▶ _WORK ITEM_
Copy out, exactly as given, every line from the line with "Ru -1.302 3.864 12.972" to the end of the listing, both of those lines included.
:::
Relaxed structures: Ru3Ga

Films of Ru3Ga with (0001) faces were cut to different thicknesses. Each has the bulk's composition, and bare surfaces. The in-plane lattice was held at the bulk's, and all atoms relaxed.

The (0001) surface of Ru3Ga (P63/mmc), 4.3 Å film, relaxed in PBEsol (GPAW):
8
Lattice="5.3903 0 0 -2.6952 4.6682 0 0 0 15.1508" pbc="T T F"
Ga 0 3.112 6.355
Ru 1.349 0.779 6.588
Ru 4.041 0.779 6.588
Ru 2.695 3.111 6.588
Ru 0 1.558 8.563
Ru -1.346 3.889 8.563
Ru 1.346 3.889 8.563
Ga 2.695 1.556 8.796

The (0001) surface of Ru3Ga (P63/mmc), 6.5 Å film, relaxed in PBEsol (GPAW):
12
Lattice="5.3903 0 0 -2.6952 4.6682 0 0 0 17.3016" pbc="T T F"
Ga 0 3.112 6.269
Ru 1.336 0.772 6.608
Ru 4.054 0.772 6.608
Ru 2.695 3.125 6.608
Ru 0 1.627 8.651
Ga 2.695 1.556 8.651
Ru -1.286 3.855 8.651
Ru 1.286 3.855 8.651
Ru 1.336 0.772 10.694
Ru 4.054 0.772 10.694
Ru 2.695 3.125 10.694
Ga 0 3.112 11.033

The (0001) surface of Ru3Ga (P63/mmc), 8.6 Å film, relaxed in PBEsol (GPAW):
16
Lattice="5.3903 0 0 -2.6952 4.6682 0 0 0 19.4524" pbc="T T F"
Ga 0 3.112 6.294
Ru 1.334 0.77 6.589
Ru 4.056 0.77 6.589
Ru 2.695 3.127 6.589
Ga 2.695 1.556 8.617
Ru 0 1.609 8.651
Ru -1.302 3.864 8.651
Ru 1.302 3.864 8.651
Ru 1.393 0.804 10.802
Ru 3.997 0.804 10.802
Ga 0 3.112 10.836
Ru 2.695 3.06 10.802
Ru 0 1.541 12.863
Ru -1.361 3.898 12.863
Ru 1.361 3.898 12.863
Ga 2.695 1.556 13.158

The (0001) surface of Ru3Ga (P63/mmc), 10.8 Å film, relaxed in PBEsol (GPAW):
20
Lattice="5.3903 0 0 -2.6952 4.6682 0 0 0 21.6032" pbc="T T F"
Ga 0 3.112 6.285
Ru 1.338 0.772 6.598
Ru 4.053 0.772 6.598
Ru 2.695 3.124 6.598
Ru 0 1.609 8.631
Ru -1.302 3.864 8.631
Ru 1.302 3.864 8.631
Ga 2.695 1.556 8.656
Ru 1.361 0.786 10.802
Ru 4.029 0.786 10.802
Ga 0 3.112 10.802
Ru 2.695 3.097 10.802
Ga 2.695 1.556 12.947
Ru 0 1.609 12.972
Ru -1.302 3.864 12.972
Ru 1.302 3.864 12.972
Ru 1.338 0.772 15.005
Ru 4.053 0.772 15.005
Ru 2.695 3.124 15.005
Ga 0 3.112 15.318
:::
▶ _EXPECTED OUTPUT_
Ru -1.302 3.864 12.972
Ru 1.302 3.864 12.972
Ru 1.338 0.772 15.005
Ru 4.053 0.772 15.005
Ru 2.695 3.124 15.005
Ga 0 3.112 15.318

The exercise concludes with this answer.